January 2010 Rewind - Foundational Cracks
In spite of a relatively decent earnings season, mixed economic readings, domestic political turmoil and an emerging sell-the-news mentality left cracks in the foundation of the ten-month old bear market recovery. This January, the S&P 500, Dow Jones Industrials and NASDAQ 100 cash indices finished down across the board by -3.70% , -3.46% and -6.41%, respectively.
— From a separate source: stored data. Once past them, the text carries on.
Relaxed surfaces of NiNb2O6 (P42/mnm)

Miller indices refer to the conventional cell with roughly a = 4.8 Å, c = 9.2 Å. A slab's termination, or an adsorbate's site, needn't be the most stable one. Unless it was free, the lattice is the bulk crystal's, which may come from another functional.

A (100) slab with H2O added as an adsorbate (2 H, 16 Nb, 8 Ni and 49 O atoms), relaxed in r2SCAN+U with the first 24 atoms held:
75
Lattice="-9.4658 0 0 -4.7329 -9.0984 0 0 0 23.7953" pbc="T T F"
O -9.948 -7.49 6.084
O -5.212 -7.489 6.085
O -10.149 -4.547 6.099
O -5.414 -4.547 6.099
O -9.947 -1.603 6.091
O -5.217 -1.603 6.091
Nb -9.566 -6.076 7.122
Nb -4.833 -6.074 7.122
Nb -9.565 -3.022 7.122
Nb -4.832 -3.021 7.122
Ni -14.112 -9.096 7.153
Ni -9.383 -9.095 7.152
O -8.331 -4.549 7.831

Although the VIX (implied options volatility) set new post-crash lows, it likewise spiked heavily in the month's fourth week when General Electric (GE) missed earnings expectations and strong opposition was indicated for Federal Reserve Board Chairman Bernanke's renomination.
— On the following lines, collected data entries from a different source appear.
Relaxed surfaces of SnCd3Na2O6 (Fddd)

Miller indices refer to the conventional cell with roughly a = 6.6 Å, b = 9.3 Å, c = 19.7 Å. A slab's termination, or an adsorbate's site, needn't be the most stable one. Unless it was free, the lattice is the bulk crystal's, which may come from another functional.

A (103) slab (30 Cd, 20 Na, 60 O and 10 Sn atoms), relaxed in r2SCAN:
120
Lattice="9.3326 0 0 0 13.8884 0 0 0 24.425" pbc="T T F"
O 5.476 0.08 7.526
O 3.334 2.171 7.524
O 8.339 2.16 7.544
Na 5.845 2.379 7.461
Na 8.18 4.652 7.459
O 3.198 6.942 7.48
O 8.523 7.024 7.526
O 1.332 9.116 7.524
O 5.66 9.104 7.544
Na 8.154 9.323 7.461
Na 5.819 11.597 7.459
O 1.469 13.886 7.48
Cd 8.215 0.029 7.568
Cd 1.162 2.326 7.578
Cd 3.48 4.622 7.641
O 1.255 4.869 7.629
Cd 5.784 6.973 7.568
Cd 3.504 9.271 7.578
Cd 1.186 11.566 7.641
O 3.412 11.813 7.629
Sn 3.483 0.077 7.732
O 5.731 4.798 7.743
Sn 1.184 7.022 7.732
O 8.268 11.743 7.743
O 3.57 0.006 9.797
O 7.923 4.705 9.849
O 1.096 6.95 9.797
O 6.076 11.649 9.849
Na 1.14 0.073 9.938
Cd 5.854 0.09 9.863
Na 3.504 2.388 9.912
Cd 8.168 2.361 9.871
O 5.904 2.566 9.913
Cd 1.095 4.662 9.898
O 3.776 4.705 9.899
Sn 5.849 4.696 9.891
O 5.923 6.816 9.869
Na 3.527 7.017 9.938
Cd 8.145 7.034 9.863
Na 1.163 9.333 9.912
Cd 5.831 9.305 9.871
O 8.095 9.51 9.913
O 0.891 11.649 9.899
Cd 3.572 11.606 9.898
Sn 8.15 11.64 9.891
O 8.076 13.761 9.869
O 1.105 2.417 10.09
O 3.561 9.362 10.09
O 5.762 4.642 12.036
O 8.236 11.586 12.036
O 1.24 4.549 12.143
O 3.427 11.493 12.143
Cd 3.499 0.094 12.232
Na 8.162 0.068 12.214
Sn 1.164 2.404 12.213
O 3.237 2.404 12.213
Cd 5.864 2.404 12.213
O 8.42 2.404 12.213
Cd 3.499 4.713 12.193
Na 8.162 4.739 12.211
Cd 1.167 7.038 12.232
Na 5.837 7.012 12.214
O 1.43 9.348 12.213
Sn 3.503 9.348 12.213
O 5.579 9.348 12.213
Cd 8.135 9.348 12.213
Cd 1.167 11.657 12.193
Na 5.837 11.683 12.211
O 1.24 0.258 12.282
O 3.427 7.202 12.282
O 5.762 0.165 12.389
O 8.236 7.109 12.389
O 1.105 2.39 14.335
O 3.561 9.334 14.335
Cd 1.095 0.145 14.527
O 3.776 0.102 14.526
Sn 5.849 0.112 14.534
O 5.904 2.241 14.512
Na 3.504 2.419 14.513
Na 1.14 4.734 14.487
O 0.891 7.046 14.526
Cd 3.572 7.089 14.527
Sn 8.15 7.056 14.534
O 8.095 9.186 14.512
Na 1.163 9.363 14.513
Na 3.527 11.678 14.487
O 7.923 0.103 14.576
Cd 8.168 2.447 14.554
Cd 5.854 4.717 14.562
O 3.57 4.801 14.628
O 8.076 4.935 14.556
O 6.076 7.047 14.576
Cd 5.831 9.391 14.554
O 1.096 11.745 14.628
Cd 8.145 11.662 14.562
O 5.923 11.879 14.556
O 5.731 0.009 16.682
Sn 3.483 4.73 16.693
O 8.268 6.953 16.682
Sn 1.184 11.674 16.693
Cd 3.48 0.185 16.784
Cd 1.162 2.481 16.847
O 3.412 6.882 16.796
Cd 1.186 7.129 16.784
Cd 3.504 9.425 16.847
O 1.255 13.827 16.796
O 3.334 2.636 16.901
O 8.339 2.647 16.881
O 5.476 4.727 16.899
O 1.469 4.81 16.945
Cd 8.215 4.778 16.857
O 1.332 9.58 16.901
O 5.66 9.592 16.881
Cd 5.784 11.722 16.857
O 8.523 11.671 16.899
O 3.198 11.754 16.945
Na 8.18 0.155 16.966
Na 5.845 2.428 16.964
Na 5.819 7.099 16.966
Na 8.154 9.372 16.964

A (001) slab (12 Cd, 8 Na, 24 O and 4 Sn atoms), relaxed in r2SCAN:
48
Lattice="5.6897 0 0 -1.9642 5.3399 0 0 0 32.9617" pbc="T T F"
Na -1.473 4.005 7.403
O 4.063 0.001 7.616
Cd 2.354 1.335 7.588
O 0.645 2.669 7.616
Cd -0.491 1.335 9.022
O 3.117 2.85 9.067
Sn 1.372 4.005 9.057
O -0.374 5.16 9.067
O 0.425 2.783 10.551
O 2.318 5.227 10.551
Cd -1.473 4.005 10.742
Na 2.354 1.335 10.752
Cd -0.491 1.335 12.35
Na 1.372 4.005 12.34
O 1.401 0.114 12.528
O 3.307 2.556 12.528
O 4.048 0.155 14.008
Sn 2.354 1.335 14.012
O 0.659 2.515 14.008
Cd -1.473 4.005 14.015
O 1.54 0.019 15.495
O 3.168 2.651 15.495
Na -0.491 1.335 15.674
Cd 1.372 4.005 15.651
Na 2.354 1.335 17.288
Cd -1.473 4.005 17.31
O 4.385 0.019 17.467
O 0.323 2.651 17.467
Sn -0.491 1.335 18.949
Cd 1.372 4.005 18.947
O 1.203 0.155 18.954
O 3.504 2.515 18.954
O 4.245 0.114 20.433
O 0.462 2.556 20.433
Cd 2.354 1.335 20.612
Na -1.473 4.005 20.621
Na -0.491 1.335 22.209
Cd 1.372 4.005 22.22
O 3.27 2.783 22.411
O -0.527 5.227 22.411
Cd 2.354 1.335 23.94
O 0.272 2.85 23.895
Sn -1.473 4.005 23.904
O 2.471 5.16 23.895
O 1.218 0.001 25.345
O 3.49 2.669 25.345
Cd -0.491 1.335 25.374
Na 1.372 4.005 25.558

A (102) slab (24 Cd, 16 Na, 48 O and 8 Sn atoms), relaxed in r2SCAN:
96
Lattice="9.3326 0 0 4.6663 11.8278 0 0 0 25.5557" pbc="T T F"
Na 8.233 9.64 7.444
O 10.674 9.299 7.496
Cd 12.803 9.431 7.539
O 5.593 9.422 7.559
O 3.174 7.232 7.984
Cd 5.914 7.385 8.044
O 8.445 7.438 8.03
Sn 10.473 7.405 8.2
Na 8.146 5.129 8.444
Cd 3.502 5.13 8.607
O 10.515 5.336 8.565
O 5.775 5.333 8.701
Na 5.87 3.039 8.832
O 3.367 2.879 8.939
Cd 10.463 2.991 8.945
O 8.289 2.838 8.956
O 1.511 0.787 9.25
Cd 8.051 0.774 9.314
O 5.517 0.851 9.314
Sn 3.516 0.88 9.507
Cd 5.829 10.368 9.617
Na 10.473 10.351 9.632
O 8.114 10.587 9.674
O 12.862 10.494 9.833
O 10.411 7.866 10.219
O 5.928 7.762 10.32
Na 3.55 7.985 10.294
Cd 8.132 7.964 10.307
O 3.772 5.723 10.817
Sn 5.849 5.708 10.801
O 7.926 5.695 10.792
Cd 10.432 5.675 10.843
Cd 8.172 3.427 11.241
Na 3.496 3.477 11.295
O 5.903 3.638 11.285
O 10.432 3.538 11.464
O 8.09 1.029 11.616
O 3.564 1.125 11.553
Na 1.132 1.222 11.637
Cd 5.851 1.227 11.629
O 5.577 10.76 11.949
Cd 8.119 10.727 12
O 10.755 10.774 11.974
Sn 12.833 10.783 11.999
Na 5.818 8.489 12.494
Cd 10.513 8.523 12.509
O 12.757 8.707 12.476
O 8.243 8.585 12.639
O 5.756 6.11 12.917
Cd 3.486 6.172 13.047
O 10.575 5.988 13.079
Na 8.181 6.206 13.062
O 3.244 3.921 13.582
O 8.422 3.935 13.607
Sn 10.498 3.912 13.557
Cd 5.88 3.968 13.555
Cd 3.482 1.64 13.927
Na 8.2 1.645 13.918
O 1.243 1.838 13.94
O 5.768 1.742 14.002
O 12.9 11.157 14.092
O 8.096 11.057 14.271
Na 10.503 11.218 14.261
Cd 5.827 11.267 14.315
Cd 3.567 9.02 14.713
O 10.227 8.972 14.739
O 6.073 9 14.764
Sn 8.15 8.987 14.755
Cd 5.867 6.731 15.249
O 8.071 6.933 15.236
Na 10.449 6.71 15.262
O 3.588 6.829 15.337
O 10.47 4.201 15.722
O 5.885 4.108 15.882
Na 3.526 4.344 15.924
Cd 8.17 4.327 15.939
Sn 5.817 1.987 16.049
O 3.815 2.016 16.242
Cd 1.282 2.093 16.242
O 7.822 2.08 16.305
O 1.044 0.029 16.6
Cd 12.868 11.703 16.611
O 10.632 11.816 16.616
Na 8.128 11.656 16.724
O 8.224 9.362 16.855
Cd 10.497 9.565 16.949
O 12.816 9.359 16.99
Na 5.853 9.566 17.112
Sn 3.526 7.29 17.355
O 5.553 7.257 17.526
Cd 8.084 7.31 17.512
O 10.825 7.463 17.571
O 8.406 5.273 17.997
Cd 10.528 5.264 18.017
Na 5.766 5.055 18.111
O 3.324 5.396 18.06

A (113) slab (18 Cd, 12 Na, 36 O and 6 Sn atoms), relaxed in r2SCAN:
72
Lattice="5.6897 0 0 0.1015 12.7146 0 0 0 26.4599" pbc="T T F"
Na 3.047 1.468 7.436
Na 5.037 9.853 7.408
O 3.868 11.955 7.547
Cd 1.158 5.623 7.631
O 0.3 7.574 7.6
O 2.203 3.711 7.744
O 1.337 0.481 8.621
Cd 4.222 7.024 8.641
Cd 0.467 2.719 8.677
O 4.979 4.758 8.668
O 3.204 9.322 8.704
Sn 2.417 11.328 8.72
O 0.661 10.522 9.275
Cd 5.181 12.534 9.341
O 4.195 2.105 9.499
Sn 3.274 4.047 9.54
O 2.496 6.038 9.489
Cd 1.364 8.291 9.496
O 1.604 3.33 10.546
O 3.388 11.673 10.513
Na 2.286 1.104 10.671
Na 0.425 5.344 10.681
Cd 4.175 9.521 10.704
O 5.296 7.56 10.791
O 4.111 4.341 11.518
Cd 5.095 2.335 11.668
Na 3.264 6.584 11.663
O 2.119 8.663 11.744
Na 1.358 10.882 11.683
O 0.378 0.332 11.903
Cd 2.3 3.679 12.71
Sn 0.441 7.892 12.699
O 5.173 9.823 12.7
Cd 4.28 12.143 12.706
O 3.034 1.464 12.838
O 1.263 5.916 12.802
O 4.417 7.145 13.622
O 0.498 2.694 13.658
Cd 5.151 4.93 13.75
Sn 1.321 0.717 13.761
Cd 3.272 9.181 13.754
O 2.379 11.501 13.76
O 1.383 8.278 14.557
O 5.434 12.661 14.716
Na 4.187 2.025 14.797
Cd 2.356 6.274 14.792
Na 0.505 10.442 14.777
O 3.34 4.268 14.942
O 2.155 1.049 15.669
Na 1.336 3.265 15.779
Na 5.165 7.506 15.789
Cd 3.377 11.803 15.756
O 0.157 5.279 15.914
O 4.164 9.65 15.947
Sn 4.177 4.562 16.92
Cd 0.397 0.318 16.964
O 4.955 2.572 16.971
O 3.256 6.504 16.961
Cd 2.372 8.79 17.119
O 1.202 10.802 17.184
Sn 5.135 9.995 17.74
Cd 3.229 1.585 17.819
O 2.472 3.851 17.792
Cd 1.294 5.89 17.783
O 0.424 8.128 17.839
O 4.348 12.002 17.756
O 5.248 4.899 18.716
Cd 0.603 2.986 18.829
O 1.461 1.035 18.86
O 3.685 9.369 18.913
Na 4.404 7.141 19.024
Na 2.515 11.471 19.052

As shown below, Technology (XLK) and Materials (XLB) were the hardest hit by January's reversal of fortune (2009's biggest winners). In fact, only the Health Care (XLH) sector was able to eek out a small gain. With February's trade well underway, it seems clear that last month's poor performance was just the first shot across the bow as volatility remains on the rise while traders ponder the long-term consequences of the swap of private for public debt across the globe.
Sentiment: Mixed
Volatility: Low (VIX 18-27)
Direction: Down
The Style-Box was calculated using the following PowerShares™ ETFs: Small-Growth (PWT), Small-Value (PWY), Mid-Growth (PWJ), Mid-Value (PWP), Large-Growth (PWB), and Large-Value (PWV). The Sector-Ribbon was calculated using the following Select Sector SPDR™ ETFs: Materials (XLB), Industrials (XLI), Energy (XLE), Staples (XLP), Discretionary (XLY), Financials (XLF), Technology (XLK), and Healthcare (XLV). The Standard & Poors 500, Dow Jones Industrial Average and NASDAQ 100 may be traded through ETF proxies, including the SPY or IVV, DIA and QQQQ, respectively.